Machining performance of Ti–Al–Si–N coated inserts

Ti–Al–Si–N quaternary coating has recently been developed for industrial applications due to its excellent machining performance. Here, we present a comparative research on Ti–Al–N single layer, Ti–Al–Si–N single layer, TiAlN–TiAlSiN bilayer and TiAlN/TiAlSiN multilayer coatings deposited onto cemented carbide substrates by cathodic arc evaporation. The incorporation of Si into the Ti–Al–N coating results in an increase in hardness and thermal stability due to the formation of nanocomposite nc-TiAlN/a-Si3N4, and thereby causes an improved performance during continuous cutting. However, the lower toughness and adhesive strength with a substrate reduce its cutting-life during milling. Further optimization of Ti–Al–Si–N coated inserts during milling can be obtained by a structure adjustment from the nanocomposite into TiAlN–TiAlSiN bilayer and TiAlN/TiAlSiN multilayer coatings, which causes an increase to 156% and 172% for the life-time of Ti–Al–Si–N coated inserts, respectively.

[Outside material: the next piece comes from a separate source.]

Computed values

r²SCAN run on Rh4U3P4 (#71) finished: largest atomic moment = 2.00 μB, magnetisation = 0.00 T, size of the spin polarisation at Fermi level = 0.00 %, lead of parallel spins over the best other order = -9 meV per magnetic atom
r²SCAN run on NaCa14RuO32 (#139) finished: largest atomic moment = 3.32 μB, magnetisation = 0.10 T
r²SCAN run on NiCr3Ru4B8O24 (#2) (remark: the magnetic order is undecided) finished: largest atomic moment = 2.44 μB, magnetisation = 0.00 T, size of the spin polarisation at Fermi level = 100 %, lead of parallel spins over the best other order = -14 meV per magnetic atom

Our results indicate that the machining performance of coatings containing Si in both continuous cutting and milling can be optimized by the structure design of the TiAlN/TiAlSiN multilayer, where the coating sustains a high hardness of the Ti–Al–Si–N coating combined with a good cohesive strength with the substrate similar to the Ti–Al–N coating.